On Thu, Jul 22, 2010 at 10:32 PM, Ryan Pavlik <[email protected]> wrote:
Unfortunately there are as many ways to denote these differences as there are projects. However, unless you're setting the ARCHIVE_OUTPUT_DIRECTORY, LIBRARY_OUTPUT_DIRECTORY, or RUNTIME_OUTPUT_DIRECTORY (and if you are, I highly suggest not doing so and instead installing as-needed to a local prefix), the files should not collide in the build tree - in a multi-config generator like MSVC, each target gets a directory for each build type, and in a single-config generator you'll only have one build type per entire
build tree.

And then what? Having two DLLs with the same name is not going to
work.
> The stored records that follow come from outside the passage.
Relaxed structures: AuSnSb

One point defect at a time was put into AuSnSb: Sn-on-Au antisite; Au interstitial; Cu interstitial. The perfect cell has 24 atoms. Its lattice was held, and the atoms relaxed.

A neutral Sn-on-Au antisite in AuSnSb (F-43m), 24-atom cell, relaxed in r2SCAN:
{"group": "F-43m", "cell": {"a": 13.582}, "sites": [["Au", "4b", 0, 0, 0.5], ["Au", "24g", 0.0014, 0.25, 0.75], ["Sb", "16e", 0.125, 0.125, 0.375], ["Sb", "16e", 0.1297, 0.1297, 0.8703], ["Sn", "4a", 0, 0, 0], ["Sn", "16e", 0.1242, 0.1242, 0.6242], ["Sn", "16e", 0.1313, 0.1313, 0.1313]]}

A neutral Sn-on-Au antisite in AuSnSb (F-43m), 24-atom cell, relaxed in PBEsol:
{"group": "F-43m", "cell": {"a": 13.463}, "sites": [["Au", "4b", 0, 0, 0.5], ["Au", "24g", 0.001, 0.25, 0.75], ["Sb", "16e", 0.1247, 0.1247, 0.3753], ["Sb", "16e", 0.1296, 0.1296, 0.8704], ["Sn", "4a", 0, 0, 0], ["Sn", "16e", 0.1241, 0.1241, 0.6241], ["Sn", "16e", 0.1308, 0.1308, 0.1308]]}

A neutral Sn-on-Au antisite in AuSnSb (F-43m), 24-atom cell, relaxed in r2SCAN+D3(BJ):
{"group": "F-43m", "cell": {"a": 13.5}, "sites": [["Au", "4b", 0, 0, 0.5], ["Au", "24g", 0.0012, 0.25, 0.75], ["Sb", "16e", 0.125, 0.125, 0.375], ["Sb", "16e", 0.1296, 0.1296, 0.8704], ["Sn", "4a", 0, 0, 0], ["Sn", "16e", 0.1242, 0.1242, 0.6242], ["Sn", "16e", 0.1309, 0.1309, 0.1309]]}

A neutral Au interstitial in AuSnSb (F-43m), 24-atom cell, relaxed in r2SCAN:
{"group": "F-43m", "cell": {"a": 13.582}, "sites": [["Au", "4a", 0, 0, 0], ["Au", "4b", 0, 0, 0.5], ["Au", "4d", 0.25, 0.25, 0.75], ["Au", "24g", 0.0068, 0.25, 0.25], ["Sb", "16e", 0.1244, 0.1244, 0.3756], ["Sb", "16e", 0.125, 0.125, 0.875], ["Sn", "16e", 0.1235, 0.1235, 0.1235], ["Sn", "16e", 0.1245, 0.3755, 0.8755]]}

A neutral Au interstitial in AuSnSb (F-43m), 24-atom cell, relaxed in PBEsol:
{"group": "F-43m", "cell": {"a": 13.463}, "sites": [["Au", "4a", 0, 0, 0], ["Au", "4c", 0.25, 0.25, 0.25], ["Au", "4d", 0.25, 0.25, 0.75], ["Au", "24f", 0, 0, 0.2546], ["Sb", "16e", 0.1253, 0.1253, 0.6253], ["Sb", "16e", 0.1254, 0.1254, 0.1254], ["Sn", "16e", 0.126, 0.126, 0.874], ["Sn", "16e", 0.1261, 0.1261, 0.3739]]}

A neutral Au interstitial in AuSnSb (F-43m), 24-atom cell, relaxed in r2SCAN+D3(BJ):
{"group": "F-43m", "cell": {"a": 13.5}, "sites": [["Au", "4a", 0, 0, 0], ["Au", "4b", 0, 0, 0.5], ["Au", "4d", 0.25, 0.25, 0.75], ["Au", "24g", 0.0061, 0.25, 0.25], ["Sb", "16e", 0.1245, 0.1245, 0.3755], ["Sb", "16e", 0.1247, 0.1247, 0.8753], ["Sn", "16e", 0.1236, 0.1236, 0.1236], ["Sn", "16e", 0.1243, 0.1243, 0.6243]]}

A neutral Cu interstitial in AuSnSb (F-43m), 24-atom cell, relaxed in r2SCAN:
{"group": "F-43m", "cell": {"a": 13.582}, "sites": [["Au", "4a", 0, 0, 0], ["Au", "4b", 0, 0, 0.5], ["Au", "24g", 0.0088, 0.25, 0.25], ["Cu", "4d", 0.25, 0.25, 0.75], ["Sb", "16e", 0.1244, 0.1244, 0.3756], ["Sb", "16e", 0.1297, 0.1297, 0.8703], ["Sn", "16e", 0.1221, 0.1221, 0.1221], ["Sn", "16e", 0.1259, 0.1259, 0.6259]]}

A neutral Cu interstitial in AuSnSb (F-43m), 24-atom cell, relaxed in PBEsol:
{"group": "F-43m", "cell": {"a": 13.463}, "sites": [["Au", "4a", 0, 0, 0], ["Au", "4b", 0, 0, 0.5], ["Au", "24g", 0.0051, 0.25, 0.25], ["Cu", "4d", 0.25, 0.25, 0.75], ["Sb", "16e", 0.1246, 0.1246, 0.3754], ["Sb", "16e", 0.1279, 0.1279, 0.8721], ["Sn", "16e", 0.1229, 0.1229, 0.1229], ["Sn", "16e", 0.1252, 0.1252, 0.6252]]}

A neutral Cu interstitial in AuSnSb (F-43m), 24-atom cell, relaxed in r2SCAN+D3(BJ):
{"group": "F-43m", "cell": {"a": 13.5}, "sites": [["Au", "4a", 0, 0, 0], ["Au", "4b", 0, 0, 0.5], ["Au", "24g", 0.0077, 0.25, 0.25], ["Cu", "4d", 0.25, 0.25, 0.75], ["Sb", "16e", 0.1244, 0.1244, 0.3756], ["Sb", "16e", 0.129, 0.129, 0.871], ["Sn", "16e", 0.1224, 0.1224, 0.1224], ["Sn", "16e", 0.1257, 0.1257, 0.6257]]}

Same for import or static libs.

What about libs that don't have a naming scheme yet? Is there any
recommended way to do this stuff?

Olaf

Ya know , I go back and forth on this. In my own projects I will give my libs a _debug suffix because I end up installing both debug and release into a local directory and my FindXXX.cmake scripts know to look for both a debug and release version of the library, ala, FindQt4.cmake. I like the way Qt does this and so went with TrollTech's "standard". If you don't have all the infrastructure to do that then NOT having any default naming is the best way. Also CMake's FindXXX.cmake scripts are tuned to find libraries in their default naming scheme from the "manufacturer", even Boost's crazy naming schemes can be found _most_ of the time.